Developing creative and expressive thinking is, I believe, at the heart and soul of music education. These two things, creative thinking and expression, are included in the core arts standards, in most arts curricula, and in most defenses of supporting the arts in education. Yet being creative is often misunderstood, and misleading and even harmful teaching sometimes results when even music teachers don’t fully understand what being creative entails, and how one uses creativeness to be successful.
First and perhaps most importantly, teaching a child to be creative does not involve letting him or her do whatever they want, or placing them in a completely unrestricted environment, free to choose anything that randomly comes to mind. This is because even people would generally consider to be a highly creative idea must be of some benefit to those affected.
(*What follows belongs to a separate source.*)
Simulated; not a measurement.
{"material": "PbHfO₃/Ba₀.₅Sr₀.₅HfO₃ on Ba₀.₅Sr₀.₅HfO₃(001)", "family": "junctions of perovskite oxides", "design": {"substrate": "Ba0.5Sr0.5HfO3", "face": "001", "first": "PbHfO3", "second": "Ba0.5Sr0.5HfO3"}, "junction": "PbHfO₃/Ba₀.₅Sr₀.₅HfO₃ on Ba₀.₅Sr₀.₅HfO₃(001)", "structure": "perovskite", "substrate": "Ba₀.₅Sr₀.₅HfO₃", "face": "(001)", "method": {"program": "dft", "version": "0.2.0 for most permittivities and relaxations of superlattices", "settings": "PAW at 520 eV. Each layer is relaxed in r²SCAN as a strained bulk crystal. Its band edges are those of a dielectric-dependent hybrid, which is PBE0 with its share of exact exchange set once to the inverse of the layer's electronic permittivity in r²SCAN. r²SCAN adds the shifts from a finer k-mesh and from spin–orbit coupling. The potentials at the atoms of an r²SCAN superlattice line up the two layers, whose middles are held while the interfaces relax, and the barriers are the mean of its two interfaces'."}, "check_against_measurements": {"summary": "The barrier for holes was compared with five measured junctions (Schafranek et al., 2011; Treske et al., 2015; Baniecki et al., 2017; Kim et al., 2019; Hoffmann et al., 2026), which are too few for a verdict. Two of the five are photoemission values that their authors think 0.3 and 0.4 eV too small, and two more junctions were left out since laboratories disagree. Its mean error was 0.58 eV in a value, more than the measured values' mean size of 0.34 eV, and 0.43 eV in a change between two junctions, which beats predicting no change (0.73 eV) only through one of the five. Two barriers calculated as 1.1 eV were measured as 0.16 and 0.30 eV, and one calculated as −0.54 eV as 0.15 eV. HSE06, which hadn't been chosen beforehand, did better on the same five, with 0.37 eV in a value and 0.16 eV in a change. The barrier for electrons did worse than predicting no change, with a mean error of 1.2 eV on six junctions, whose values were derived from valence offsets and gaps, or from tunnelling fits that their authors call underestimates (Kim et al., 2017 and 2019; Cho et al., 2021). Alloys and the gaps are unchecked.", "properties": {"barrier for holes": {"bar": "missed, with too few cases, an error in a change of 0.43 eV, against a bar of 0.35 and 0.73 for predicting no change, and an error in a value of 0.58 eV, against a bar of 0.17", "least_change_taken_as_resolved": "0.75 eV"}}, "failed": {"barrier for electrons": "an error in a change of 0.83 eV, against a bar of 0.13 and 0.27 for predicting no change"}}, "warnings": "An alloy is one small ordered cell, the interfaces are undoped, and the atoms don't vibrate. Whether a layer could be grown, or would relax its strain, separate or take another structure, is untested. Each bulk layer keeps a centre of inversion, so a ferroelectric is calculated unpolarised. The superlattice's free planes can polarise. In five junctions with a titanate, barring their moves in the plane changed the r²SCAN line-up by up to 0.05 eV. Relaxed in the DFT code's r²SCAN, eleven alloys' lattice constants lay from 0.1% below to 0.8% above the interpolated ones, so an alloy's strains can be out by that much. Two B cations in equal amounts are in rock-salt order, whose gap may be far from a random 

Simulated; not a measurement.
{"material": "Pmc2₁ ScAlN₂(110) [wurtzite (10-10)] on P3₂21 SiO₂(01-11)", "family": "junctions of semiconductors and insulators", "design": {"substrate": "SiO2", "film": "ScAlN2", "fit": 1}, "method": "One abrupt interface between two stoichiometric slabs in vacuum, at 0 K, with the film strained to the substrate. Indices are on the axes of each space group's standard setting. Each crystal was relaxed beforehand in r²SCAN+rVV10 in VASP. The learned potential PET-MAD ranked its faces and endings, and with D3 chose the arrangement, and but for magnetic metals and some other magnets set the film's thinning and inner displacements and each slab's far face, which DFT holds as they are. r²SCAN+rVV10 in our DFT code (PAW, 480 eV, dipole correction) relaxed up to 6 Å on each side of the interface, and the same atoms of each slab alone, for up to three pairs of endings. The values are those of the pair with the highest work of separation less the cost of its two cuts, which is the potential's less what the bare slabs gain in DFT. Band edges are those of the unstrained bulk crystals in HSE06, plus any spin–orbit shift from r²SCAN in VASP, lined up by the atoms' potentials in each slab's middle, and followed to the interface along any field there.", "check_against_measurements": {"summary": "The valence offsets were compared with published measurements on 103 pairs, whatever face was measured, and the conduction offsets on 40, many of them derived from measured gaps. They were 0.91 and 0.93 eV off (root mean square). Half of the valence offsets were within 0.38 eV, but 19 missed by over 1 eV, and the worst by 3.9 eV. Sorted afterwards, those with a face that is said to be made neutral by a partly filled plane, or with a warning of a field, did no better than predicting no change, and those with a gap of over 6 eV were about 1.2 eV off. The work and the dipole are unchecked. About a fifth of the library was added after this comparison: most of its magnets, ordered alloys and semimetals, every crystal of over 24 atoms, and those with Pr, Nd or a noble gas.", "properties": {"valence offset": {"bar": "missed, with a mean error in a change of 0.92 eV, against a bar of 0.35 and 1.76 for predicting no change", "least_change_taken_as_resolved": "0.95 eV"}, "conduction offset": {"bar": "missed, with a mean error in a change of 0.70 eV, against a bar of 0.35 and 1.42 for predicting no change", "least_change_taken_as_resolved": "0.95 eV"}}}, "warnings": ["ScAlN₂ is a small ordered cell, which stands for a crystal whose mixed atoms are usually disordered. Its gap and band edges may differ from a random one's by a few tenths of an eV.", "Nothing tests how far the two crystals would react in time, or whether this interface could be grown. Other faces, endings or oxygen contents can give very different values."], "caution": "Some of these results are doubtful; see the notes after them.", "substrate": {"formula": "SiO2", "space_group": "P3_221", "lattice_lengths_A": [4.874, 4.874, 5.383], "face": "(01-11)", "cells_in_the_ending": 1, "outer_planes_before_relaxing": "O, SiO at 0.9 Å, SiO₂ at 1.3 Å, SiO at 1.7 Å", "on_the_relaxed_bare_face": "each element's outermost atom lies at a depth of 0.0 Å for O and 0.9 Å for Si", "hse06_gap_eV": 7.86, "r2scan_rvv10_gap_without_spin_orbit_coupling_eV": 6.59, "spin_orbit_coupling_included": false, "bare_ionisation_energy_eV": 9.23, "bare_electron_affinity_eV": 1.36}, "film": {"formula": "ScAlN2", "space_group": "Pmc2_1", "lattice_lengths_A": [3.322, 5.916, 4.934], "face": "(110)", "cells_in_the_ending": 1, "outer_planes_before_relaxing": "ScAlN₂, ScAlN₂ at 1.0 Å, ScAlN₂ at 3.0 Å", "on_the_relaxed_bare_face": "each element's outermost atom lies at a depth of 0.0 Å for Sc, 0.1 Å for N and 0.5 Å for Al", "note": "The lattice lengths are the unstrained crystal's, and the bare levels the strained film's.", "hse06_gap_eV": 4.21, "r2scan_rvv10_gap_without_spin_orbit_coupling_eV": 3.37, "spin_orbit_coupling_included": false, "bare_ionisation_energy_eV": 5.22, "bare_electron_affinity_eV": 1.01}, "fit": "2 cells of ScAlN₂(110) on 2 of SiO₂(01-11), with [001] along [2-1-10], in 66.7 Å² and 220 atoms; the film is strained by +0.8% and −1.2% in the plane and +0.2% along its normal", "values": {"valence_offset_eV": 3.18, "conduction_offset_eV": -0.47, "work_of_separation_J_per_m2": 2.01, "shortest_distance_across_A": 1.7, "interface_dipole_eV": -0.82, "alignment": "straddling (type I), with the lower conduction edge in ScAlN₂ and the higher valence edge in ScAlN₂"}, "standard_errors": {}, "definitions": {"valence_offset_eV": "The film's valence edge less the substrate's.", "conduction_offset_eV": "The film's conduction edge less the substrate's.", "work_of_separation_J_per_m2": "The energy to part the interface into two relaxed slabs, with the film still strained.", "shortest_distance_across_A": "The shortest distance between an atom of the substrate and one of the film.", "interface_dipole_eV": "How far joining raises the film's levels against the substrate's, from where a common vacuum level puts them."}, "search": ["the learned potential PET-MAD, with D3's dispersion, relaxed 32 placings, and has a work of separation of 2.09 J/m² for this one", "SiO₂ ends, before relaxing and in one cell of its face, in O, SiO at 0.9 Å, SiO₂ at 1.3 Å, SiO at 1.7 Å", "ScAlN₂ ends, before relaxing and in one cell of its face, in ScAlN₂, ScAlN₂ at 1.0 Å, ScAlN₂ at 3.0 Å", "ScAlN₂'s indices are on its ordered cell's axes, and its (110) is the (10-10) face of its parent wurtzite"], "other_endings": [], "bonding": "shortest distance across 1.70 Å (N–Si, the film's atom first); contacts within 1.17 times their covalent radii and 0.7 Å of both atoms' shortest: N–Si 3.0 per nm² at 1.70–1.71 Å, Al–O 3.0 per nm² at 1.86–2.10 Å, Sc–O 6.0 per nm² at 2.24–2.47 Å", "structure": {"cell_A": [[4.874, 0.0, 0.0], [0.0, 13.681, 0.0], [0.0, 0.0, 51.84]], "symbols": "O Si O O Si O O Si O O Si O O Si O O Si O O Si O O Si O O Si O O Si O O Si O O Si O O Si O O Si O O Si O O Si O O Si O O Si O O Si O O Si O O Si O O Si O O Si O O Si O O Si O O Si O O Si O O Si O O Si O O Si O O Si O O Si O O Si O O Si O O Si O O Si O N Sc Al N N Al Sc N N Sc Al N N Al Sc N N Sc Al N N Al Sc N N Sc Al N N Al Sc N N Sc Al N N Al Sc N N Sc Al N N Al Sc N N Sc Al N N Al Sc N N Sc Al N N Al Sc N N Sc Al N N Al Sc N N Sc Al N N Al Sc N N Sc Al N N Al Sc N N Sc Al N N Al Sc N N Sc Al N N Al Sc N N Sc Al N N Al Sc N", "substrate_atoms": 108, "positions_from_the_learned_potential_A": [[3.54, 5.48, 6.65], [3.81, 0.56, 8.62], [1.81, 3.47, 7.44], [4.76, 1.62, 7.91], [2.73, 4.82, 7.76], [2.3, 0.99, 8.46], [1.65, 5.86, 8.55], [1.31, 2.27, 8.33], [3.58, 4.31, 9.12], [1.1, 2.71, 9.89], [3.59, 4.7, 10.65], [4.15, 0.84, 10.56], [4.59, 5.97, 10.93], [0.17, 2.24, 11.08], [2.18, 5.14, 11.28], [4.02, 3.39, 11.51], [1.16, 6.33, 11.5], [1.11, 1.92, 12.34], [1.11, 6.65, 13.08], [1.13, 2.18, 13.93], [4.11, 5.11, 14.08], [2.09, 3.44, 14.25], [0.17, 6.4, 14.37], [4.53, 2.52, 14.48], [1.67, 0.85, 14.66], [3.57, 3.78, 14.8], [1.11, 6.16, 15.66], [3.54, 4.04, 16.4], [1.13, 6.42, 17.26], [1.67, 2.51, 17.4], [4.53, 0.84, 17.58], [2.61, 3.8, 17.69], [4.53, 6.76, 17.81], [1.67, 5.08, 17.98], [1.13, 1.18, 18.13], [3.54, 3.55, 18.98], [1.11, 1.44, 19.72], [3.57, 3.85, 20.57], [1.56, 6.82, 20.52], [4.51, 5.13, 20.8], [0.32, 1.31, 21.12], [2.1, 4.25, 21.15], [4.21, 2.57, 21.34], [1.09, 5.51, 21.33], [1.49, 1.23, 22.29], [0.96, 5.94, 22.89], [1.5, 1.32, 23.9], [4.21, 4.16, 23.95], [2.46, 2.42, 24.68], [0.16, 5.53, 24.23], [4.86, 1.63, 24.32], [3.86, 6.66, 24.6], [4.05, 2.89, 24.94], [1.24, 5.26, 25.41], [1.11, 12.32, 6.65], [1.37, 7.4, 8.62], [4.25, 10.31, 7.44], [2.32, 8.46, 7.91], [0.29, 11.66, 7.76], [4.74, 7.83, 8.46], [4.08, 12.7, 8.55], [3.75, 9.11, 8.33], [1.14, 11.15, 9.12], [3.54, 9.55, 9.89], [1.16, 11.54, 10.65], [1.71, 7.68, 10.56], [2.15, 12.81, 10.93], [2.61, 9.08, 11.08], [4.62, 11.98, 11.28], [1.58, 10.23, 11.51], [3.6, 13.17, 11.5], [3.54, 8.76, 12.34], [3.54, 13.49, 13.08], [3.57, 9.02, 13.93], [1.67, 11.96, 14.08], [4.53, 10.28, 14.25], [2.61, 13.24, 14.37], [2.09, 9.36, 14.48], [4.11, 7.69, 14.66], [1.13, 10.62, 14.8], [3.54, 13.0, 15.66], [1.11, 10.88, 16.4], [3.57, 13.26, 17.26], [4.11, 9.35, 17.4], [2.09, 7.68, 17.58], [0.17, 10.64, 17.69], [2.09, 13.6, 17.81], [4.11, 11.92, 17.98], [3.57, 8.02, 18.13], [1.11, 10.39, 18.98], [3.54, 8.28, 19.72], [1.19, 10.74, 20.55], [4.27, 13.66, 21.13], [2.17, 12.0, 20.84], [2.51, 8.05, 20.93], [4.59, 11.06, 21.09], [1.71, 9.41, 21.29], [3.62, 12.25, 21.53], [3.2, 7.65, 22.33], [3.44, 12.18, 23.13], [3.2, 7.97, 23.89], [1.21, 10.93, 23.96], [4.16, 9.24, 24.09], [2.39, 11.97, 24.32], [1.77, 8.36, 24.67], [1.86, 13.55, 24.61], [0.62, 9.68, 24.86], [2.96, 11.45, 25.71], [2.25, 1.47, 45.05], [4.24, 1.52, 45.19], [4.08, 5.01, 44.71], [2.34, 5.11, 45.07], [4.78, 13.46, 44.26], [1.81, 13.51, 44.23], [1.86, 3.33, 44.21], [4.56, 3.32, 44.1], [2.14, 13.5, 42.26], [4.3, 13.58, 42.23], [4.18, 3.35, 42.18], [2.31, 3.46, 42.17], [4.75, 4.94, 41.38], [1.77, 5.02, 41.31], [1.87, 1.69, 41.26], [4.56, 1.73, 41.21], [2.13, 5.02, 39.4], [4.29, 5.07, 39.38], [4.19, 1.72, 39.31], [2.31, 1.81, 39.25], [4.74, 3.29, 38.47], [1.75, 3.38, 38.41], [1.86, 0.03, 38.35], [4.56, 0.08, 38.32], [2.13, 3.38, 36.5], [4.29, 3.43, 36.47], [4.19, 0.08, 36.41], [2.31, 0.17, 36.35], [4.74, 1.66, 35.56], [1.75, 1.74, 35.5], [1.86, 5.23, 35.44], [4.56, 5.28, 35.42], [2.13, 1.74, 33.59], [4.29, 1.79, 33.57], [4.19, 5.28, 33.51], [2.31, 5.37, 33.45], [4.74, 0.02, 32.66], [1.75, 0.1, 32.6], [1.86, 3.59, 32.54], [4.56, 3.64, 32.52], [2.1, 0.13, 30.71], [4.28, 0.14, 30.63], [4.18, 3.63, 30.63], [2.3, 3.71, 30.57], [4.75, 5.16, 29.76], [1.76, 5.27, 29.72], [1.82, 1.97, 29.62], [4.52, 2.05, 29.61], [2.15, 5.16, 27.85], [4.3, 5.23, 27.77], [4.13, 1.88, 27.75], [2.22, 2.08, 27.56], [4.59, 3.29, 26.52], [1.6, 3.71, 26.77], [1.81, 0.17, 26.83], [4.63, 0.23, 27.08], [2.25, 8.31, 45.05], [4.24, 8.36, 45.19], [4.08, 11.85, 44.71], [2.34, 11.95, 45.07], [4.78, 6.62, 44.26], [1.81, 6.67, 44.23], [1.86, 10.17, 44.21], [4.56, 10.16, 44.1], [2.14, 6.66, 42.26], [4.3, 6.74, 42.23], [4.18, 10.19, 42.18], [2.31, 10.3, 42.17], [4.75, 11.78, 41.38], [1.77, 11.86, 41.31], [1.87, 8.53, 41.26], [4.56, 8.57, 41.21], [2.13, 11.86, 39.4], [4.29, 11.91, 39.38], [4.19, 8.56, 39.31], [2.31, 8.65, 39.25], [4.74, 10.14, 38.47], [1.75, 10.22, 38.41], [1.86, 6.87, 38.35], [4.56, 6.92, 38.32], [2.13, 10.22, 36.5], [4.29, 10.27, 36.47], [4.19, 6.92, 36.41], [2.31, 7.01, 36.35], [4.74, 8.5, 35.56], [1.75, 8.58, 35.5], [1.86, 12.07, 35.44], [4.56, 12.12, 35.42], [2.13, 8.58, 33.59], [4.29, 8.63, 33.57], [4.19, 12.12, 33.51], [2.31, 12.21, 33.45], [4.74, 6.86, 32.66], [1.75, 6.94, 32.6], [1.86, 10.43, 32.54], [4.56, 10.48, 32.52], [2.15, 6.92, 30.68], [4.36, 6.99, 30.62], [4.21, 10.5, 30.63], [2.33, 10.55, 30.58], [4.72, 12.04, 29.74], [1.73, 12.14, 29.8], [1.95, 8.78, 29.63], [4.68, 8.92, 29.66], [2.12, 12.13, 27.99], [4.36, 12.06, 27.66], [4.4, 8.76, 27.75], [2.57, 8.9, 27.63], [0.34, 10.09, 26.49], [2.04, 10.54, 27.04], [1.84, 6.98, 26.69], [4.84, 7.08, 27.29]], "relaxed_positions_A": [[3.54, 5.48, 6.65], [3.81, 0.56, 8.62], [1.81, 3.47, 7.44], [4.76, 1.62, 7.91], [2.73, 4.82, 7.76], [2.3, 0.99, 8.46], [1.65, 5.86, 8.55], [1.31, 2.27, 8.33], [3.58, 4.31, 9.12], [1.1, 2.71, 9.89], [3.59, 4.7, 10.65], [4.15, 0.84, 10.56], [4.59, 5.97, 10.93], [0.17, 2.24, 11.08], [2.18, 5.14, 11.28], [4.02, 3.39, 11.51], [1.16, 6.33, 11.5], [1.11, 1.92, 12.34], [1.11, 6.65, 13.08], [1.13, 2.18, 13.93], [4.11, 5.11, 14.08], [2.09, 3.44, 14.25], [0.17, 6.4, 14.37], [4.53, 2.52, 14.48], [1.67, 0.85, 14.66], [3.57, 3.78, 14.8], [1.11, 6.16, 15.66], [3.54, 4.04, 16.4], [1.13, 6.42, 17.26], [1.67, 2.51, 17.4], [4.53, 0.84, 17.58], [2.61, 3.8, 17.69], [4.53, 6.76, 17.81], [1.67, 5.08, 17.98], [1.13, 1.18, 18.13], [3.54, 3.55, 18.98], [1.11, 1.44, 19.72], [3.56, 3.85, 20.57], [1.56, 6.81, 20.5], [4.5, 5.13, 20.79], [0.32, 1.3, 21.12], [2.09, 4.24, 21.14], [4.2, 2.56, 21.33], [1.09, 5.51, 21.34], [1.48, 1.23, 22.29], [0.97, 5.94, 22.89], [1.5, 1.32, 23.9], [4.24, 4.15, 23.94], [2.47, 2.41, 24.66], [0.18, 5.52, 24.25], [4.87, 1.63, 24.33], [3.88, 6.65, 24.59], [4.06, 2.89, 24.95], [1.27, 5.26, 25.4], [1.11, 12.32, 6.65], [1.37, 7.4, 8.62], [4.25, 10.31, 7.44], [2.32, 8.46, 7.91], [0.29, 11.66, 7.76], [4.74, 7.83, 8.46], [4.08, 12.7, 8.55], [3.75, 9.11, 8.33], [1.14, 11.15, 9.12], [3.54, 9.55, 9.89], [1.16, 11.54, 10.65], [1.71, 7.68, 10.56], [2.15, 12.81, 10.93], [2.61, 9.08, 11.08], [4.62, 11.98, 11.28], [1.58, 10.23, 11.51], [3.6, 13.17, 11.5], [3.54, 8.76, 12.34], [3.54, 13.49, 13.08], [3.57, 9.02, 13.93], [1.67, 11.96, 14.08], [4.53, 10.28, 14.25], [2.61, 13.24, 14.37], [2.09, 9.36, 14.48], [4.11, 7.69, 14.66], [1.13, 10.62, 14.8], [3.54, 13.0, 15.66], [1.11, 10.88, 16.4], [3.57, 13.26, 17.26], [4.11, 9.35, 17.4], [2.09, 7.68, 17.58], [0.17, 10.64, 17.69], [2.09, 13.6, 17.81], [4.11, 11.92, 17.98], [3.57, 8.02, 18.13], [1.11, 10.39, 18.98], [3.54,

Scissors with sensors on them so they can remotely move according to my jaw motions would be extremely creative, but highly unusable because they would take the cutting motions away from the object being cut, making it extremely difficult to be accurate. If a person invented such a pair of scissors, they would have done so without a specific need they were trying to fill, or a specific problem they were trying to solve. There is I’m sure a need for scissors that people with a disability in their hands could use by some other method than manipulating them manually, but my jaw controlled scissors aren’t a helpful solution to that problem or contribution to that need. Creative thought must be directed toward a goal if it is to be accepted, beneficial or even just considered a good idea.
With that in mind, let us now consider music. The great musical innovators in Western art music were not all inventors of something totally new. J. S. Bach was an innovator whose influence reaches over the centuries to the present time. His creative thought, or perhaps restlessness, lead him to incorporate into his music rhythms and textures from abroad at time when composers were provincial and not aware of what was going on elsewhere. Bach was also creative in that he did what he was doing at such a high level, that his music has been the prototype for great composers that followed, including Mozart.
Stravinsky caused not only a riot in the concert hall with his premiere of The Rite of Spring, but also introduced a level and use of dissonance not known before, and that would become highly influential, especially to film composers of the 20th century. Jimi Hendrix thought of a way to use feedback, and Louis Armstrong though of using his distinctive voice even though he was known for his trumpet playing. In each case, these creative musicians found new ways to use old forms or instruments to create a new sound, and even a new way of thinking about music.
It wasn’t just the ideas that made these musicians’ innovations influential. Nobody would have cared or taken any of them seriously if they had been just average or just competent musicians. But each of these musicians had his craft down solid. Each had complete command of his art. There are plenty of forgotten musical compositions that use dissonance, plenty of unknown guitarists who use distortion, and plenty of trumpet players that also sing in a jazz band. These things in and of themselves were not what made Stravinsky, Hendrix, and Armstrong great. They could deliver the goods better than most. And because they were so good at what they did, and so respected in their musical genre, people followed them, and recognized that here was something worth noticing.
So what does this mean for music educators? If we are going to train our students to think and make music creatively, first we must develop musicianship to high level. As we have seen, creative ideas aren’t worth much if they can’t be implemented. Teach musicianship first. At every step of the way, allow children to explore and improvise with the ability and skill they have attained so far. Playing one pitch songs comprised entirely of whole notes and whole rests may be efficient for teaching notes, but it is not creative. Let children play other rhythms on that one pitch. It’s not necessary for them to read in notation everything they play. Think of all the great music that has been written by musicians who could not read music and what our culture would be like if we had forbidden them from making music because they couldn’t read notes. This list includes all of the Beatles, Robert Johnson, Eric Clapton, Jimi Hendrix, and Van Halen. Always let children go as far as they can go with what they have to work with. That said, there must always be a purpose to the creative activity; the activity can never be random. That purpose can be personal satisfaction as when a child is searching for or enjoying rhythms or sounds he or she has discovered, or it can be to write music in a particular form, for a particular occasion, or to express a particular intent. Remember, creativity needs direction.